Born 1888, Bottrop, Germany
Died 1976, New Haven, USA

Albers initially trained as a teacher, working at a school in his home town of Bottrop from 1908 to 1913. In 1920 he enrolled as a student at the Weimar Bauhaus on the preliminary course taught by Johannes Itten, one of the influential founders of modern colour theory. He joined the faculty of the Bauhaus in 1922 and a year later the director and founder, Walter Gropius, appointed him to join the staff in the Department of Design.

In 1925, when the Bauhaus moved to Dessau, Albers was promoted to professor working alongside artists among whom were Oskar Schlemmer, Wassily Kandinsky, and Paul Klee. While here he married a fellow student Anni Fleischmann who worked in the medium of weaving and who, as Anni Albers, was to become one of the most original and influential weavers of the twentieth century, whose abstract geometric designs combined the ancient craft with the language of modern art.

In 1933, under pressure from the Nazi regime, the Bauhaus was closed and the artists dispersed, mostly moving abroad. The Albers emigrated to the United States where Josef was offered a post at a new art school, Black Mountain College, in North Carolina where he was the head of the painting program until 1949. In 1950, Albers left Black Mountain to head the department of design at Yale University in New Haven, Connecticut where he remained until retiring from teaching in 1958.
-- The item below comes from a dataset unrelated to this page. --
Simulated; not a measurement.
{"formula": "Ba2Ga4SnGe3", "space_group": "P-4m2", "property": "orbital make-up of the electronic states", "method": {"name": "r²SCAN, with Löwdin's projections of the states", "program": "our DFT code", "known_error": "In our tests on 61 crystals, our DFT code and VASP agreed within 0.05 eV on a centre and 1 point on a share nine times in ten, but another choice of orbitals often changes a share by 10 to 60% of itself, and typically moves a centre by 0.1 eV, or by 0.3 for an early metal's d and 0.7 for a metal's p."}, "notes": ["Our DFT code projects the states on free atoms' orbitals, made orthogonal by Löwdin's method, and our own script averages over energy, so counts and shares are approximate.", "A shell's centre is the mean energy of the middle 80% of its filled states, over all its element's atoms, and its marks are the means around their 10% and 90% points. Its count includes its share of the bonds, so a formally empty shell has one too.", "Energies are from the Fermi level, and states are counted down to −17 eV. A shell may have gaps between its marks, so its centre is a mean and needn't be a level. Weight in a distant band can pull a mark far out, and the centre too.", "Densities of states are of both spins, and are converged to about 5%, except beside narrow peaks and in dips. Those at the Fermi level are averaged over about 0.1 eV, so beside a steep edge they take in its tail.", "The rest of the states lies in shells that aren't named, such as most elements' outer s, or in no orbital, as between the atoms. Most metals' empty p shells aren't projected on, so their neighbours' counts and shares take in part of that weight.", "The empty d shell of Ba is projected on for the shares, and not for the counts.", "The d shell of Ba is wide enough to take in part of the neighbours' states, so its weight at the Fermi level can be too high.", "These states are calculated without spin–orbit coupling, which would split Ba 5p and Sn 5p.", "The remaining notes are on the crystal's structure and ground state.", "r²SCAN puts grey tin, the reference for Sn, about 0.1 eV per atom too far below white tin, the metal (against the real difference in Mehl et al., arXiv:2010.07168). So a metal's formation energy can be about 0.1 eV too high for each Sn atom, as our fit to measured intermetallics also finds, with a wide scatter. That changes its energy above the hull only where elemental Sn is a competing phase."], "values": {"filled_shells": {"Ba 5p": {"electrons_per_atom": 5.9, "centre_eV": -14.24, "lower_mark_eV": -14.4, "upper_mark_eV": -13.3}, "Ga 4s": {"electrons_per_atom": 1.3, "centre_eV": -6.43, "lower_mark_eV": -10.3, "upper_mark_eV": -1.9}, "Ga 4p": {"electrons_per_atom": 2.1, "centre_eV": -3.98, "lower_mark_eV": -10.2, "upper_mark_eV": -0.9}, "Sn 5s": {"electrons_per_atom": 1.4, "centre_eV": -7.4, "lower_mark_eV": -10.5, "upper_mark_eV": -2.1}, "Sn 5p": {"electrons_per_atom": 2.8, "centre_eV": -3.35, "lower_mark_eV": -8.7, "upper_mark_eV": -0.8}, "Ge 4s": {"electrons_per_atom": 1.4, "centre_eV": -8.59, "lower_mark_eV": -10.7, "upper_mark_eV": -3.6}, "Ge 4p": {"electrons_per_atom": 2.9, "centre_eV": -3.28, "lower_mark_eV": -7.5, "upper_mark_eV": -1.0}}, "states_at_the_fermi_level_per_eV_per_atom": 0.32, "mean_states_per_eV_per_atom_in_ranges_from_the_fermi_level": {"−1.5 to 0 eV": 0.29, "−0.3 to 0 eV": 0.31, "0 to 0.3 eV": 0.34, "0 to 1.5 eV": 0.45}, "shares_at_the_fermi_level_percent": {"Ga 4p": 30, "Ge 4p": 20, "Ba 5d": 18, "Ga 4s": 11, "Sn 5p": 10, "Ge 4s": 4, "Sn 5s": 2, "the rest": 5}, "states_at_the_fermi_level_per_eV_per_atom_of_its_element": {"Ba 5d": 0.29, "Ga 4s": 0.086, "Ga 4p": 0.25, "Sn 5s": 0.057, "Sn 5p": 0.31, "Ge 4s": 0.048, "Ge 4p": 0.22}}, "structure": {"cell": {"a": 4.895, "c": 10.057}, "sites": [["Ba", "2g", 0, 0.5, 0.2434], ["Ga", "1a", 0, 0, 0], ["Ga", "1b", 0.5, 0.5, 0], ["Ga", "2g", 0, 0.5, 0.6277], ["Sn", "1c", 0.5, 0.5, 0.5], ["Ge", "1d", 0, 0, 0.5], ["Ge", "2g", 0, 0.5, 0.8838]], "relaxed_in": "r²SCAN", "starting_structure": "a calculated one from the Alexandria database"}, "ground_state": {"method": "r²SCAN", "program": "our DFT code", "energy_above_hull_meV_per_atom": 92, "magnetic_order": "none"}, "notes_on_the_results": {"notes": ["Within 1.5 eV of the Fermi level the density of states, per eV and atom and averaged over about 0.1 eV, is highest (0.59) at the upper end of that range. Within 1.5 eV of the Fermi level it is lowest (0.24) at −0.35 eV."]}, "run_times": {"this_property": ["Our DFT code, r²SCAN single point with density of states, 2 runs (10 atoms, 196 k-points, 1,372-point k-mesh for the density of states): 25 to 34 s each on 16 vCPUs (AMD EPYC).", "Of these, the runs added for the analysis of the shells (methods run: r²SCAN) used 9.1 vCPU-minutes.", "Of these, the runs added for the analysis of the Fermi level (methods run: r²SCAN) used 6.7 vCPU-minutes.", "A calculation may also rest on runs that weren't added for it."]}}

When he first arrived at Black Mountain College a student asked him what he was going to teach, he later recalled: “I said ‘to open eyes’ - and this has become the motto of all my teaching”. His extensive experimentation and theorising about perception and the nature of colour certainly bears this out and led to a body of work which had a lasting influence on many artists such as the ‘hard-edge’ and ‘colour field’, American abstract painters, as well as the later Op artists.